In other words, with 10 games remaining on the schedule, San Jose would conservatively need to finish with 20 points.
That may seem like a daunting point total to earn over the next two months, especially given that in their past 10 games, the Earthquakes have added only six points — all courtesy of draws. If over the course of the rest of the season the team shakes off their midsummer slump and converts those draws into wins, they would finish with 43 points and a potential shot at sneaking into the postseason.
It might seem a daunting task, but recent MLS history shows it has happened before.
- In 2005, as the Earthquakes were running away with the Supporters Shield and closing out an undefeated home clip, the Colorado Rapids made a late season surge that saw them earn 20 points over their last 10 games and secure the last of eight available playoff slots. That Rapids run included a very respectable 11 points over their last five matches.
- In 2006, following a tumultuous spring and summer where they ditched their original moniker, the New York franchise sat four points out of a playoff spot with 10 games remaining. While not setting a blazing pace, a 14 point haul to end the season helped them sneak into the MLS Cup playoffs with 39 total points.
- In 2007, as their fellow mid-table teams played mediocre soccer, the Chicago Fire nearly doubled their competitors’ PPG over the final third of the season, and finished tied with Kansas City for the last playoff spot. They entered the postseason with the second-best record over their last five games, second only to eventual champion, the Houston Dynamo.
- In 2008, a surprising Chivas USA team led by Sacha Kljestan and Jonathan Bornstein met the 2.0 PPG standard over their last 10 games and finished second in a weak Western Conference. A near Supporters Shield squad the season before, the Goats regained their footing in the last two months of the season after a rather pedestrian first 20 games.
- In 2009, a plucky Real Salt Lake barely edged out their Rocky Mountain rival, the Colorado Rapids, for the last playoff berth.
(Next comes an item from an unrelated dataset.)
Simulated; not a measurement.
{"series": "Responses to fields and strains: Hf0.5Zr0.5O2 with n In on cation sites and n Ta on cation sites, in a cell of 32 formula units, stress-free", "what_changes": "the number n", "about": "These values are gathered from the members' own records, and the series may have further members that aren't given here. A pair of members is compared in the methods that have both. The methods disagree on it if two put it in opposite orders, each by more than any stated margin, and it's otherwise too close to tell if one is within that margin. Signs are counted likewise. A percentage is null where the mean size is within the margin. Agreement between methods doesn't show that they're right.", "quantities": [{"quantity": "the polar phase's mean static permittivity", "methods_and_checks": ["DFT, for one domain at 0 K, from structures that the learned potential PET-MAD proposed. Each functional has its own relaxations. Against measurements, the static permittivity of stress-free cells in r²SCAN+rVV10 had errors of −31 to +145% (8 values) in HfO2 and its alloys and −11 to +27% (6 values) in ZrO2 and its alloys."], "members": [{"member": "n = 0 (Hf16Zr16O64)", "r²SCAN+rVV10": 22.9, "r²SCAN": 23.6, "PBEsol": 24.2, "LDA": 22.7, "HSE06": 22.7}, {"member": "n = 1 (Hf15Zr15InTaO64)", "r²SCAN+rVV10": 23.0, "r²SCAN": 23.8, "PBEsol": 24.4, "LDA": 22.9, "HSE06": 22.9}, {"member": "n = 2 (Hf14Zr14In2Ta2O64)", "r²SCAN+rVV10": 23.1, "r²SCAN": 23.9, "PBEsol": 24.5, "LDA": 23.0, "HSE06": 23.1}, {"member": "n = 4 (Hf12Zr12In4Ta4O64)", "r²SCAN+rVV10": 23.4, "r²SCAN": 24.4, "PBEsol": 25.0, "LDA": 23.3, "HSE06": 23.8}], "agreement": {"margin": 0.2, "all methods": {"on_each_member's_sign": {"agree": 4, "disagree": 0}, "on_each_pair's_order": {"agree": 3, "disagree": 0, "too_close_to_tell": 3}}, "r²SCAN against r²SCAN+rVV10": {"on_each_member's_sign": {"agree": 4, "disagree": 0}, "on_each_pair's_order": {"agree": 3, "disagree": 0, "too_close_to_tell": 3}, "mean_difference": 0.825, "mean_absolute_difference_as_percent_of_the_mean_size": 3.6, "mean_absolute_difference_in_changes_between_members_as_percent_of_their_mean_size": 56.2}, "PBEsol against r²SCAN+rVV10": {"on_each_member's_sign": {"agree": 4, "disagree": 0}, "on_each_pair's_order": {"agree": 3, "disagree": 0, "too_close_to_tell": 3}, "mean_difference": 1.42, "mean_absolute_difference_as_percent_of_the_mean_size": 6.2, "mean_absolute_difference_in_changes_between_members_as_percent_of_their_mean_size": 56.3}, "LDA against r²SCAN+rVV10": {"on_each_member's_sign": {"agree": 4, "disagree": 0}, "on_each_pair's_order": {"agree": 3, "disagree": 0, "too_close_to_tell": 3}, "mean_difference": -0.125, "mean_absolute_difference_as_percent_of_the_mean_size": 0.5, "mean_absolute_difference_in_changes_between_members_as_percent_of_their_mean_size": 18.8}, "HSE06 against r²SCAN+rVV10": {"on_each_member's_sign": {"agree": 4, "disagree": 0}, "on_each_pair's_order": {"agree": 3, "disagree": 0, "too_close_to_tell": 3}, "mean_difference": 0.025, "mean_absolute_difference_as_percent_of_the_mean_size": 0.8, "mean_absolute_difference_in_changes_between_members_as_percent_of_their_mean_size": 118.8}}}, {"quantity": "the polar phase's e33, in C/m²", "methods_and_checks": ["DFT, for one domain at 0 K, from structures that the learned potential PET-MAD proposed. Each functional has its own relaxations. Signs are for an axis along the polarisation, as counted from the fluorite structure. This quantity wasn't checked against measurements in HfO2 or ZrO2."], "members": [{"member": "n = 0 (Hf16Zr16O64)", "r²SCAN+rVV10": -1.52, "r²SCAN": -1.37, "PBEsol": -1.44, "LDA": -1.61, "HSE06": -1.35}, {"member": "n = 1 (Hf15Zr15InTaO64)", "r²SCAN+rVV10": -1.53, "r²SCAN": -1.41, "PBEsol": -1.45, "LDA": -1.61, "HSE06": -1.39}, {"member": "n = 2 (Hf14Zr14In2Ta2O64)", "r²SCAN+rVV10": -1.55, "r²SCAN": -1.45, "PBEsol": -1.47, "LDA": -1.62, "HSE06": -1.43}, {"member": "n = 4 (Hf12Zr12In4Ta4O64)", "r²SCAN+rVV10": -1.69, "r²SCAN": -1.66, "PBEsol": -1.62, "LDA": -1.73, "HSE06": -1.72}], "agreement": {"margin": 0.015, "all methods": {"on_each_member's_sign": {"agree": 4, "disagree": 0}, "on_each_pair's_order": {"agree": 3, "disagree": 0, "too_close_to_tell": 3}}, "r²SCAN against r²SCAN+rVV10": {"on_each_member's_sign": {"agree": 4, "disagree": 0}, "on_each_pair's_order": {"agree": 5, "disagree": 0, "too_close_to_tell": 1}, "mean_difference": 0.1, "mean_absolute_difference_as_percent_of_the_mean_size": 6.4, "mean_absolute_difference_in_changes_between_members_as_percent_of_their_mean_size": 71.7}, "PBEsol against r²SCAN+rVV10": {"on_each_member's_sign": {"agree": 4, "disagree": 0}, "on_each_pair's_order": {"agree": 5, "disagree": 0, "too_close_to_tell": 1}, "mean_difference": 0.0775, "mean_absolute_difference_as_percent_of_the_mean_size": 4.9, "mean_absolute_difference_in_changes_between_members_as_percent_of_their_mean_size": 5.7}, "LDA against r²SCAN+rVV10": {"on_each_member's_sign": {"agree": 4, "disagree": 0}, "on_each_pair's_order": {"agree": 3, "disagree": 0, "too_close_to_tell": 3}, "mean_difference": -0.07, "mean_absolute_difference_as_percent_of_the_mean_size": 4.5, "mean_absolute_difference_in_changes_between_members_as_percent_of_their_mean_size": 30.2}, "HSE06 against r²SCAN+rVV10": {"on_each_member's_sign": {"agree": 4, "disagree": 0}, "on_each_pair's_order": {"agree": 5, "disagree": 0, "too_close_to_tell": 1}, "mean_difference": 0.1, "mean_absolute_difference_as_percent_of_the_mean_size": 7.3, "mean_absolute_difference_in_changes_between_members_as_percent_of_their_mean_size": 117.0}}}, {"quantity": "the polar phase's d33 with its plane clamped, in pm/V", "methods_and_checks": ["DFT, for one domain at 0 K, from structures that the learned potential PET-MAD proposed. Each functional has its own relaxations. Signs are for an axis along the polarisation, as counted from the fluorite structure. This quantity wasn't checked against measurements in HfO2 or ZrO2."], "members": [{"member": "n = 0 (Hf16Zr16O64)", "r²SCAN+rVV10": -3.88, "r²SCAN": -3.48, "PBEsol": -3.82, "LDA": -4.16, "HSE06": -3.32}, {"member": "n = 1 (Hf15Zr15InTaO64)", "r²SCAN+rVV10": -3.97, "r²SCAN": -3.62, "PBEsol": -3.9, "LDA": -4.21, "HSE06": -3.47}, {"member": "n = 2 (Hf14Zr14In2Ta2O64)", "r²SCAN+rVV10": -4.05, "r²SCAN": -3.76, "PBEsol": -4.01, "LDA": -4.27, "HSE06": -3.63}, {"member": "n = 4 (Hf12Zr12In4Ta4O64)", "r²SCAN+rVV10": -4.54, "r²SCAN": -4.47, "PBEsol": -4.55, "LDA": -4.68, "HSE06": -4.55}], "agreement": {"margin": 0.05, "all methods": {"on_each_member's_sign": {"agree": 4, "disagree": 0}, "on_each_pair's_order": {"agree": 5, "disagree": 0, "too_close_to_tell": 1}}, "r²SCAN against r²SCAN+rVV10": {"on_each_member's_sign": {"agree": 4, "disagree": 0}, "on_each_pair's_order": {"agree": 6, "disagree": 0}, "mean_difference": 0.278, "mean_absolute_difference_as_percent_of_the_mean_size": 6.8, "mean_absolute_difference_in_changes_between_members_as_percent_of_their_mean_size": 51.0}, "PBEsol against r²SCAN+rVV10": {"on_each_member's_sign": {"agree": 4, "disagree": 0}, "on_each_pair's_order": {"agree": 6, "disagree": 0}, "mean_difference": 0.04, "mean_absolute_difference_as_percent_of_the_mean_size": 1.1, "mean_absolute_difference_in_changes_between_members_as_percent_of_their_mean_size": 12.6}, "LDA against r²SCAN+rVV10": {"on_each_member's_sign": {"agree": 4, "disagree": 0}, "on_each_pair's_order": {"agree": 5, "disagree": 0, "too_close_to_tell": 1}, "mean_difference": -0.22, "mean_absolute_difference_as_percent_of_the_mean_size": 5.4, "mean_absolute_difference_in_changes_between_members_as_percent_of_their_mean_size": 21.4}, "HSE06 against r²SCAN+rVV10": {"on_each_member's_sign": {"agree": 4, "disagree": 0}, "on_each_pair's_order": {"agree": 6, "disagree": 0}, "mean_difference": 0.368, "mean_absolute_difference_as_percent_of_the_mean_size": 9.1, "mean_absolute_difference_in_changes_between_members_as_percent_of_their_mean_size": 86.9}}}, {"quantity": "the tetragonal phase's mean static permittivity", "methods_and_checks": ["DFT, for one domain at 0 K, from structures that the learned potential PET-MAD proposed. Each functional has its own relaxations. Against measurements, the static permittivity of stress-free cells in r²SCAN+rVV10 had errors of −31 to +145% (8 values) in HfO2 and its alloys and −11 to +27% (6 values) in ZrO2 and its alloys."], "members": [{"member": "n = 0 (Hf16Zr16O64)", "note": "Its own record lists a doubt.", "r²SCAN+rVV10": 60.2, "r²SCAN": 77.3, "PBEsol": 63.4, "LDA": 46.2, "HSE06": 62.9}, {"member": "n = 1 (Hf15Zr15InTaO64)", "note": "Its own record lists a doubt.", "r²SCAN+rVV10": 74.0, "r²SCAN": 90.1, "PBEsol": 80.2, "LDA": 58.4, "HSE06": 74.2}, {"member": "n = 2 (Hf14Zr14In2Ta2O64)", "r²SCAN+rVV10": 63.6, "r²SCAN": 72.9, "PBEsol": 70.4, "LDA": 55.1, "HSE06": 67.5}, {"member": "n = 4 (Hf12Zr12In4Ta4O64)", "note": "In every method the tetragonal cell has distorted with the cell's own period, and only 54 to 75% of the Hf and Zr that could have eight bonds keep them. That can halve its permittivity.", "r²SCAN+rVV10": 59.9, "r²SCAN": 54.4, "PBEsol": 65.9, "LDA": 46.9}], "agreement": {"margin": 0.6, "all methods": {"on_each_member's_sign": {"agree": 4, "disagree": 0}, "on_each_pair's_order": {"agree": 4, "disagree": 2}}, "r²SCAN against r²SCAN+rVV10": {"on_each_member's_sign": {"agree": 4, "disagree": 0}, "on_each_pair's_order": {"agree": 4, "disagree": 1, "too_close_to_tell": 1}, "mean_difference": 9.25, "mean_absolute_difference_as_percent_of_the_mean_size": 18.6, "mean_absolute_difference_in_changes_between_members_as_percent_of_their_mean_size": 163.2}, "PBEsol against r²SCAN+rVV10": {"on_each_member's_sign": {"agree": 4, "disagree": 0}, "on_each_pair's_order": {"agree": 5, "disagree": 0, "too_close_to_tell": 1}, "mean_difference": 5.55, "mean_absolute_difference_as_percent_of_the_mean_size": 8.6, "mean_absolute_difference_in_changes_between_members_as_percent_of_their_mean_size": 24.1}, "LDA against r²SCAN+rVV10": {"on_each_member's_sign": {"agree": 4, "disagree": 0}, "on_each_pair's_order": {"agree": 5, "disagree": 0, "too_close_to_tell": 1}, "mean_difference": -12.8, "mean_absolute_difference_as_percent_of_the_mean_size": 19.8, "mean_absolute_difference_in_changes_between_members_as_percent_of_their_mean_size": 48.8}, "HSE06 against r²SCAN+rVV10": {"on_each_member's_sign": {"agree": 3, "disagree": 0}, "on_each_pair's_order": {"agree": 3, "disagree": 0}, "mean_difference": 2.27, "mean_absolute_difference_as_percent_of_the_mean_size": 3.4, "mean_absolute_difference_in_changes_between_members_as_percent_of_their_mean_size": 26.8}}}, {"quantity": "the monoclinic phase's mean static permittivity", "methods_and_checks": ["DFT, for one domain at 0 K, from structures that the learned potential PET-MAD proposed. Each functional has its own relaxations. Against measurements, the static permittivity of stress-free cells in r²SCAN+rVV10 had errors of −31 to +145% (8 values) in HfO2 and its alloys and −11 to +27% (6 values) in ZrO2 and its alloys."], "members": [{"member": "n = 0 (Hf16Zr16O64)", "r²SCAN+rVV10": 18.5, "r²SCAN": 18.8, "PBEsol": 19.4, "LDA": 18.5, "HSE06": 18.1}, {"member": "n = 1 (Hf15Zr15InTaO64)", "r²SCAN+rVV10": 18.7, "r²SCAN": 19.0, "PBEsol": 19.6, "LDA": 18.7, "HSE06": 18.3}, {"member": "n = 2 (Hf14Zr14In2Ta2O64)", "r²SCAN+rVV10": 18.9, "r²SCAN": 19.3, "PBEsol": 19.9, "LDA": 18.9, "HSE06": 18.6}, {"member": "n = 4 (Hf12Zr12In4Ta4O64)", "r²SCAN+rVV10": 19.2, "r²SCAN": 19.6, "PBEsol": 20.2, "LDA": 19.2, "HSE06": 19.0}], "agreement": {"margin": 0.2, "all methods": {"on_each_member's_sign": {"agree": 4, "disagree": 0}, "on_each_pair's_order": {"agree": 4, "disagree": 0, "too_close_to_tell": 2}}, "r²SCAN against r²SCAN+rVV10": {"on_each_member's_sign": {"agree": 4, "disagree": 0}, "on_each_pair's_order": {"agree": 4, "disagree": 0, "too_close_to_tell": 2}, "mean_difference": 0.35, "mean_absolute_difference_as_percent_of_the_mean_size": 1.9, "mean_absolute_difference_in_changes_between_members_as_percent_of_their_mean_size": 17.4}, "PBEsol against r²SCAN+rVV10": {"on_each_member's_sign": {"agree": 4, "disagree": 0}, "on_each_pair's_order": {"agree": 4, "disagree": 0, "too_close_to_tell": 2}, "mean_difference": 0.95, "mean_absolute_difference_as_percent_of_the_mean_size": 5.0, "mean_absolute_difference_in_changes_between_members_as_percent_of_their_mean_size": 17.4}, "LDA against r²SCAN+rVV10": {"on_each_member's_sign": {"agree": 4, "disagree": 0}, "on_each_pair's_order": {"agree": 4, "disagree": 0, "too_close_to_tell": 2}, "mean_difference": 0.0, "mean_absolute_difference_as_percent_of_the_mean_size": 0.0, "mean_absolute_difference_in_changes_between_members_as_percent_of_their_mean_size": 0.0}, "HSE06 against r²SCAN+rVV10": {"on_each_member's_sign": {"agree": 4, "disagree": 0}, "on_each_pair's_order": {"agree": 4, "disagree": 0, "too_close_to_tell": 2}, "mean_difference": -0.325, "mean_absolute_difference_as_percent_of_the_mean_size": 1.7, "mean_absolute_difference_in_changes_between_members_as_percent_of_their_mean_size": 30.4}}}]}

Their 14 points over 10 games earned the bottom seed in the postseason, but a magical postseason run later and RSL lifted the MLS Cup as champions with a penalty-kick shootout win over the LA Galaxy.
- In 2010, keeping pace just ahead of the Earthquakes, Seattle Sounders FC reeled off a 20 point haul over their last 10 games to atone for a dismal early summer when they won only twice in 12 games. In fact, Seattle’s late season charge included 10 wins in their last 14 matches.
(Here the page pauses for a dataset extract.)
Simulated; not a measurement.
{"formula": "CsCu2NbTe4", "space_group": "Pna2_1", "property": "relaxed structure and formation energy", "method": {"name": "r²SCAN+rVV10", "program": "dft", "known_error": "On compounds with a large volume per atom in our tests, it missed measured formation enthalpies by 0.06 eV per atom and volumes by 1.7% on average. Its competing phases and elements may have used any of our builds. Put on one zero, their energies agreed within 0.13 meV per atom in nine of ten, but about one magnetic run in fifty ended in another state."}, "notes": ["A learned potential took the relaxation's first steps, and DFT finished it. No distortion of lower symmetry was looked for, except any that an order of spins or orbitals brings, so the crystal may be unstable against one.", "The values with spin–orbit coupling rest on a further run, with no atom moved. All the others leave it out.", "The hull is built from a list of measured and predicted phases of these elements, in the same method. Most of those were relaxed by a learned potential and then loosely by DFT, which in a few left the potential's cell as it was.", "In our tests the cohesive energies of 22 transition metals missed by 0.4 eV per atom on average, and a compound carries its elements' errors in proportion.", "A label such as Cu1 counts that element's sites, in the structure's order.", "The formation energy is relative to bcc Cs, fcc Cu, bcc Nb and trigonal Te.", "Our list of phases has no other structure of this formula, so none was compared.", "r²SCAN+rVV10 puts Cu's and Ag's filled d levels too high, so such a compound's gap is typically 0.6 to 1.1 eV too narrow, and can close."], "values": {"formation_energy_eV_per_atom": -0.588, "energy_above_hull_meV_per_atom": 0, "cohesive_energy_eV_per_atom": 3.82, "band_gap_eV": 1.18, "gap_is_direct": false, "least_direct_gap_eV": 1.27, "density_g_per_cm3": 5.65, "volume_Å3_per_atom": 31.7, "magnetic_order": "none", "formation_energy_with_spin_orbit_eV_per_atom": -0.582, "band_gap_with_spin_orbit_eV": 1.12, "least_direct_gap_with_spin_orbit_eV": 1.26, "dimensions_of_bonding": 3, "is_polar": true, "nearest_neighbours_Å": {"Cu–Te": 2.59, "Nb–Te": 2.62, "Cs–Te": 3.76}, "neighbours": {"Cs": "10 Te at 3.76 to 4.46 Å [1 more Te at 5.25 Å]", "Cu1 and Cu2": "4 Te at 2.59 to 2.60 Å and 2 Nb at 2.96 to 2.99 Å [CuTe₄ tetrahedron, angles 104 to 113°]", "Nb": "4 Te (2 at 2.62, 1 at 2.64 and 1 at 2.65 Å) and 4 Cu (2 at 2.96 and 2 at 2.99 Å) [NbTe₄ tetrahedron]", "Te1": "2 Cu at 2.60 Å, 1 Nb at 2.64 Å and 3 Cs (1 at 3.94, 1 at 3.96 and 1 at 4.46 Å)", "Te2": "2 Cu at 2.59 Å, 1 Nb at 2.62 Å and 2 Cs at 4.02 and 4.05 Å", "Te3": "1 Cu at 2.59 Å, 1 Nb at 2.62 Å (Cu–Te–Nb 70°) and 4 Cs at 3.76 to 4.21 Å", "Te4": "3 Cu (2 at 2.59 and 1 at 2.60 Å), 1 Nb at 2.65 Å and 1 Cs at 3.86 Å"}, "lowest_mixture_of_other_formulas": [{"formula": "Cu3NbTe4", "space_group": "P-43m", "share_of_atoms": 0.5, "formation_energy_eV_per_atom": -0.328, "structure_is_from": "the Materials Project"}, {"formula": "Cs2CuNbTe4", "space_group": "Fddd", "share_of_atoms": 0.5, "formation_energy_eV_per_atom": -0.817, "structure_is_from": "Alexandria"}], "energy_above_that_mixture_meV_per_atom": -15}, "structure": {"cell": {"a": 8.206, "b": 20.646, "c": 5.987}, "sites": [["Cs", "4a", 0.2026, 0.0617, 0], ["Cu", "4a", 0.0391, 0.7528, 0.2455], ["Cu", "4a", 0.2049, 0.3526, 0.2534], ["Nb", "4a", 0.2039, 0.3532, 0.7534], ["Te", "4a", 0.0344, 0.8562, -0.0015], ["Te", "4a", 0.0553, 0.6505, -0.0026], ["Te", "4a", 0.1915, 0.4561, 0.0084], ["Te", "4a", 0.2107, 0.2487, 0.0112]], "relaxed_in": "r²SCAN+rVV10", "before_relaxation": {"source": "a calculated one from the Materials Project", "space_group": "Pna2_1", "cell": {"a": 8.345, "b": 21.034, "c": 6.058}, "sites": [["Cs", "4a", 0.2036, 0.0616, 0], ["Cu", "4a", 0.0386, 0.7528, 0.2482], ["Cu", "4a", 0.2043, 0.353, 0.2555], ["Nb", "4a", 0.2036, 0.3527, 0.7557], ["Te", "4a", 0.037, 0.8559, 0.0027], ["Te", "4a", 0.0536, 0.651, 0.0015], ["Te", "4a", 0.1907, 0.4548, 0.0079], ["Te", "4a", 0.211, 0.2496, 0.0126]]}}, "notes_on_the_results": {"notes": ["Through its 4 Te, Cu1 shares edges with 2 Nb, and corners with 6 Cu (Cu–Te–Cu 104 to 110°). Through its 4 Te, Cu2 shares edges with 2 Nb, and corners with 4 Cu (Cu–Te–Cu 107 to 110°). Through its 4 Te, Nb shares edges with 4 Cu. That count leaves out Cs.", "The relaxed crystal is itself among the listed phases, one from the Materials Project, and the Materials Project or the COD lists a sample in its space group.", "No moments survive from a start with parallel spins.", "The band gap is indirect, from the zone-boundary point k = (0, 0.5, 0.5) to a point near k = (0.33, 0, 0). The least direct gap lies at Γ. Here k is in the reciprocal axes of the conventional cell."]}, "run_times": {"relaxation_and_ground_state": ["The learned potential PET-MAD, first guess at the structure, which DFT may not use (32 atoms): 11 s on 4 vCPUs (AMD EPYC).", "r²SCAN+rVV10 single point (32 atoms, 12 k-points, spin-polarised): 25 s on 16 vCPUs (AMD EPYC).", "r²SCAN+rVV10 single point, 2 runs (32 atoms): 31 s (8 k-points) and 3.2 min (40 k-points) on 4 vCPUs.", "r²SCAN+rVV10 relaxation (32 atoms, 12 k-points, 6 steps): 43 s on 16 vCPUs (Intel Xeon).", "r²SCAN+rVV10 single point with band energies (32 atoms, 12 k-points, bands at 37 k-points): 1.8 min on 16 vCPUs (AMD EPYC).", "r²SCAN+rVV10 single point with band energies (32 atoms, 12 k-points, bands at 21 k-points): 4 s on one H100 GPU.", "r²SCAN+rVV10 single point with band energies (32 atoms, 12 k-points, bands at 7 k-points): 47 s on 4 vCPUs (AMD EPYC 9R45).", "r²SCAN+rVV10+SOC single point with band energies (32 atoms, 8 k-points, bands at 13 k-points): 6 s on one H100 GPU.", "Together these used 65 vCPU-minutes and 10 s of an H100."]}}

The current Earthquakes have their work cut out for them, but history shows that every MLS season over the last seven has that late-charging darling that roars to life just in time in make the postseason. Will the Quakes be that team in 2011? They have 10 more games — starting with the California Clasico this weekend against the Los Angeles Galaxy — to make their run at the playoffs. The time to make a move begins now.